The Beasts

Reviewed by Ian Payne

An educated couple move into a remote part of Spain. Their aim is to grow organic vegetables for market and renovate some derelict dwellings in order to bring back young people to the community. The Beasts is the story of the unravelling of a rural idyll as tensions between locals and these interlopers spiral into something infinitely more dark.

We first see Xan, holding court in the village bar – ignorant and loudmouthed, every pub has one. He and his brother have a feral dislike of Antoine, the incomer. In part this is simply because Antoine and his wife Olga are French. Principally though his hatred is down to the fact that Antoine's objection has stymied the sale of land to a wind farm company, depriving Xan of the money to get out of his desolate, hand-to-mouth existence.

The brothers' resentment escalates into actions designed to either provoke Antoine or persuade him to leave. Getting no help from the local police, Antoine starts to covertly film his encounters with the brothers and when this is discovered their actions become more and more threatening.

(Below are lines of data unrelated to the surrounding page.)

Estimates, from a fitted model

For each compound: ML-estimated thermal conductivity [W/(m K)]; ML-estimated enthalpy of formation [eV/at.]
Bi₂Zr₃, 3.47 -0.58
Be₄MgCa₂SiP₆, 3.60 -0.75
Fe₅Nd₃S₁₂, 2.31 -1.26
InGeSe₃, 1.47 -0.50
Sm3GaAgAuO8, 1.39 -2.48
Re₀.₂Rh₀.₈, 78 -0.07
Cu3Ge5P6, 5.8 -0.14
Pd3Se2, 15.0 -0.30
Zn6Sb4Te20Ge5, 0.65 -0.28
NbIn₃O₇ (Fm3̄m, cubic), 1.93 -2.20
Fe₂VIn, 14.8 -0.05
GdAs₀.₉P₀.₁, 3.44 -1.62
Sc₁.₂Yb₀.₈Si₂O₇, 5.1 -3.52
NdSbTe₂O, 1.13 -1.50
RbBaMgF5, 1.43 -3.76
RhLuSr₂F₁₀, 1.13 -3.53
Cd₂Lu₂O₅, 3.89 -2.71
Ta₃Se₂, 9.4 -0.62
WNb₂MnK₂O₁₀, 1.48 -2.57
Tl₃AsTe₃, 0.374 -0.22
Ti₂Zr₂HoNaSe₁₀, 0.71 -1.48
Ba₂.₉₄Ca₀.₀₆V₂O₈, 1.84 -3.09
CaNaHBr₂, 1.38 -1.64
InEr₆Te₂, 5.3 -0.87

Compound & Space group & Case & Method & Remark & Result \\
\hline
Fe$_2$B$_3$(130) surface & Cmcm & - & ML-r2SCAN & - & E$_{vac}$ − E$_F$ 4.96 eV \\
Sr$_3$Nb gate on a-ZrO$_2$, interfacial oxygen 7 nm⁻² & - & - & ML-r2SCAN & a learned potential made the glass; this method failed a lab check & gate electrode EWF 3.50 eV \\
SrFeP$_2$O$_7$ & P2$_1$/c & - & ML-r²SCAN+U and HSE06 & - & high-frequency dielectric constant ε$_∞$ 2.74 \\
β-Al0.75In0.5Ga0.75O3/β-Al1.25Ga0.75O3 on β-Al0.5Ga1.5O3(010) & - & - & an ML model of a dielectric-dependent hybrid + spin-orbit coupling & this method failed a lab check & ΔE$_v$ (β-Al$_{0.75}$In$_{0.5}$Ga$_{0.75}$O$_3$ relative to β-Al$_{1.25}$Ga$_{0.75}$O$_3$) 0.16 eV \\
P4/nmm PrOI(001) on Fd-3m La2Zr2O7(110) & - & - & ML-r²SCAN+rVV10 with HSE06 band edges & 4f levels left out & ΔE$_v$ (PrOI relative to La$_2$Zr$_2$O$_7$) -0.32 eV \\
BaSrCd2Ag8 & Pmn21 & (120) surface & ML-RPBE & - & adsorption energy of atomic hydrogen at the GGA-RPBE level -0.04 eV \\
sodium dichromate & P$\bar{1}$ & interchange of one Na atom and one Cr atom, charge: 0 & ML-r2SCAN & - & formation energy of a pair of neighbouring anti-site defects 4.20 eV \\
Sr$_4$Al$_4$V$_2$Ga$_5$Pt & Amm2 & neutral Sr vacancy, Sr-rich & ML-r2SCAN & - & defect formation enthalpy ΔH$_f$ 2.38 eV \\
Ti$_7$MoN$_8$ & P1 & - & ML-r2SCAN & - & plasma energy ħω_p 3.89 eV \\
rubidium molybdate & Fd$\bar{3}$m & - & ML-HSE06 & - & high-frequency dielectric constant ε$_∞$ 2.59 \\
V2In2Fe3Si5 & Cmce & - & ML-r2SCAN & - & plasma energy ħω_p 1.78 eV \\
La2Y6ScGa9 & Cm & - & ML-r2SCAN & - & formation energy -0.66 eV atom⁻¹ \\
C in Mo at 850 K & - & - & ML-r2SCAN & - & free energy change per solute atom on segregation from the bulk to grain boundaries -2.20 eV \\
glassy silicon scandium oxynitride (Si$_{0.88}$Sc$_{0.12}$O$_{1.052}$N$_{0.592}$) & - & - & an ML model of a learned potential & - & mass density ρ$_m$ 2.71 g/cc \\
Nb$_2$F$_5$Br & Pmmn & - & ML-r²SCAN+rVV10 & - & modulus of rigidity (G) 20.7 GPa \\
germanium nitride(111) surface & Fd$\bar{3}$m & - & ML-r²SCAN+rVV10 & - & E$_{vac}$ − E$_{VBM}$ 5.56 eV \\
Sr$_3$Al$_3$In$_{10}$Cu$_3$ & P$\bar{4}$2m & - & ML-r2SCAN & - & electrical resistivity at 300 K 23.0 μΩ·cm \\
SrCoF$_4$ & I4/mcm & - & ML-r²SCAN+U & - & bulk modulus K 76 GPa \\
Ca(111) on NaCl(001) (rock salt structure) & - & - & ML-r²SCAN+rVV10 & this method failed a lab check & interface separation energy 0.25 J/m² \\
ZnInVF$_6$ & P2$_1$ & - & ML-r²SCAN+U and HSE06 & - & static dielectric constant ε$_0$ 15.7 \\
cubic Cu$_3$NbS$_4$(110) covered by hexagonal La(0001) & - & - & ML-r²SCAN+rVV10 with HSE06 band edges & this method failed a lab check & Schottky barrier to the conduction band 0.64 eV \\
SrPr$_2$Sc$_2$O$_7$ & P6$_3$mc & - & ML-r2SCAN & - & modulus of rigidity (G) 64 GPa \\
Mn$_4$Ni(310) surface & I4/m & - & ML-r2SCAN & - & E$_{vac}$ − E$_F$ 4.37 eV \\
Rb$_2$MnBr$_2$Cl$_4$ & I$\bar{4}$2m & - & ML-r²SCAN+U+rVV10 & - & electron effective mass m* 1.23 m_e \\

Properties predicted by machine learning for real and hypothetical materials (not calculations)

P6_3/mmc Zr(0001) on Pmc2_1 InGaN2(100) [wurtzite (11-20)] was studied in ML-r2SCAN+rVV10 with HSE06 band edges (remark: this method failed a lab check), where its Schottky barrier Φn equals -0.2 eV. I4/mcm Fe2B(101) on P42/mnm MgF2(110) was studied in ML-r2SCAN+rVV10 with HSE06 band edges (remark: this method failed a lab check), where its Schottky barrier Φn equals 2.5 eV. Pm-3m TiRu(100) on Fm-3m BaTe(100) was studied in ML-r2SCAN+rVV10 with HSE06 band edges (remark: this method failed a lab check), where its Schottky barrier Φn equals 0.3 eV. Fm-3m Ni(111) on I4/mmm RbAgO(101) was studied in ML-r2SCAN+rVV10 with HSE06 band edges (remark: this method failed a lab check), where its Schottky barrier Φn equals 1.1 eV. Within ML-r2SCAN+rVV10 with HSE06 band edges, I4/mmm ZrH2(112) on Pmn2_1 Cu2MgSiS4(110) (remark: this method failed a lab check) is found to have a Schottky barrier Φn of 1.2 eV. Im-3m Mo(110) on P2_1/c LaVO4(001) was studied in ML-r2SCAN+rVV10 with HSE06 band edges (remark: this method failed a lab check), where its Schottky barrier Φn equals 0.8 eV. Fm-3m Fe3Al(100) on C2/m Zn2V2O7(021) was studied in ML-r2SCAN+rVV10 with HSE06 band edges (remark: this method failed a lab check), where its Schottky barrier Φn equals 0.4 eV. P4/mmm FePd(100) on P3_121 BaZnO2(10-10) was studied in ML-r2SCAN+rVV10 with HSE06 band edges (remark: this method failed a lab check), where its Schottky barrier Φn equals 1.2 eV. Within ML-r2SCAN+rVV10 with HSE06 band edges, Fm-3m LaTe(100) on P2/c MgWO4(010) (remark: this method failed a lab check) is found to have a Schottky barrier Φn of 0.3 eV. Within ML-r2SCAN+rVV10 with HSE06 band edges, Fm-3m Co2FeAl(100) on Fm-3m BaTe(100) (remark: this method failed a lab check) is found to have a Schottky barrier Φn of 0.2 eV. Within ML-r2SCAN+rVV10 with HSE06 band edges, Im-3m Na(110) on Pnma GdAlO3(100) (remark: this method failed a lab check; 4f levels left out) is found to have a Schottky barrier Φn of 2.1 eV. Fm-3m Pd(100) on P63/mmc YCuO2(11-20) was studied in ML-r2SCAN+rVV10 with HSE06 band edges (remark: this method failed a lab check), where its Schottky barrier Φn equals 2.6 eV. Pm-3m YAg(100) on P6_3/mmc MoTe2(0001) was studied in ML-r2SCAN+rVV10 with HSE06 band edges (remark: this method failed a lab check), where its Schottky barrier Φn equals 0.4 eV. Pm-3m Ti3AlC(100) on P6_3mc AlN(10-10), fit 3 was studied in ML-r2SCAN+rVV10 with HSE06 band edges (remark: this method failed a lab check), where its Schottky barrier Φn equals 2.5 eV. Pmmn TaNi3(001) on C2/c Y2SiO5(10-1) was studied in ML-r2SCAN+rVV10 with HSE06 band edges (remark: this method failed a lab check), where its Schottky barrier Φn equals 2.3 eV. Pmmn Cu3Ge(001) on Fm-3m KCl(100) was studied in ML-r2SCAN+rVV10 with HSE06 band edges (remark: this method failed a lab check), where its Schottky barrier Φn equals 3.0 eV.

Approximate values from a learned model for real and hypothetical materials (not first-principles results):

Calculations on Sn(100) on PbWO4(001) (scheelite structure) with ML-r2SCAN+rVV10 with HSE06 band edges yield an n-type SBH of 1.13 eV.
Calculations on cadmium tin arsenide (space group P2/m) with ML-r2SCAN+rVV10 yield a predicted band gap E$_g$ of 0.00 eV.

The fear that Olga feels is palpable and the director Rodrigo Sorogoyen expertly ramps up the tension, aided and abetted by a score that subtly evokes feelings of foreboding.

Antoine is superbly played by Denis Menochet, who we first saw in Keswick as an abusive and violent husband in Custody. Despite his bear-like physique and high principles, he is no match for the low cunning of the brothers. It is Olga who sees the matter through to a conclusion in a formidable display of strength and willpower.

Described as a psychological thriller, The Beasts had the Keswick audience utterly gripped as 137 minutes just flew by.